■ YOUR GOAL
Copy out again, unchanged, the listing below from the line that has "Ga2AsBr (R3m), held" through the line that has "SrCaN (P2/m), 1".

■ MATERIAL SHOWN
........
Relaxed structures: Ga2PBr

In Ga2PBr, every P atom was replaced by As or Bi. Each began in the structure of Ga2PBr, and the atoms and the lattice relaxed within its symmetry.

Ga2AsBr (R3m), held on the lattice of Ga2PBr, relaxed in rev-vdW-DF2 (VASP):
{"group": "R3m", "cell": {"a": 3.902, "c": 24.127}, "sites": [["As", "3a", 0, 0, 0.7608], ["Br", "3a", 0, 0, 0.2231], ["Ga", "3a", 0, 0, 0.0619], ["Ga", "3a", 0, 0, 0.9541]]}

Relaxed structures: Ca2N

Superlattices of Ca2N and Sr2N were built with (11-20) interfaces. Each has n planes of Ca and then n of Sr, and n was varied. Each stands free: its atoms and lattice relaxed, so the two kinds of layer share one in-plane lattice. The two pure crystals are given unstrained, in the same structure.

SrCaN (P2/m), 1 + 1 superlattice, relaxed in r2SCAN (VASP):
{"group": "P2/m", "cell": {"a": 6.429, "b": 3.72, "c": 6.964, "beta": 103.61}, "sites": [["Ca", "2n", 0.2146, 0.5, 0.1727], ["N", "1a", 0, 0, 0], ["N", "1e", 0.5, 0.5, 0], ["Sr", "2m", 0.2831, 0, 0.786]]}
........
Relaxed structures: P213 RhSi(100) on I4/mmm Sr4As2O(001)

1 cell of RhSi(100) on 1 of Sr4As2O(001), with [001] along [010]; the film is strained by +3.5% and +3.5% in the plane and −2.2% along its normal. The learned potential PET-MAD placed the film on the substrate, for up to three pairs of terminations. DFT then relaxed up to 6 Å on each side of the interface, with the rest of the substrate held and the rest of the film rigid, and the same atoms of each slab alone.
........
■ RESULT OF THIS TASK
Ga2AsBr (R3m), held on the lattice of Ga2PBr, relaxed in rev-vdW-DF2 (VASP):
{"group": "R3m", "cell": {"a": 3.902, "c": 24.127}, "sites": [["As", "3a", 0, 0, 0.7608], ["Br", "3a", 0, 0, 0.2231], ["Ga", "3a", 0, 0, 0.0619], ["Ga", "3a", 0, 0, 0.9541]]}

Relaxed structures: Ca2N

Superlattices of Ca2N and Sr2N were built with (11-20) interfaces. Each has n planes of Ca and then n of Sr, and n was varied. Each stands free: its atoms and lattice relaxed, so the two kinds of layer share one in-plane lattice. The two pure crystals are given unstrained, in the same structure.

SrCaN (P2/m), 1 + 1 superlattice, relaxed in r2SCAN (VASP):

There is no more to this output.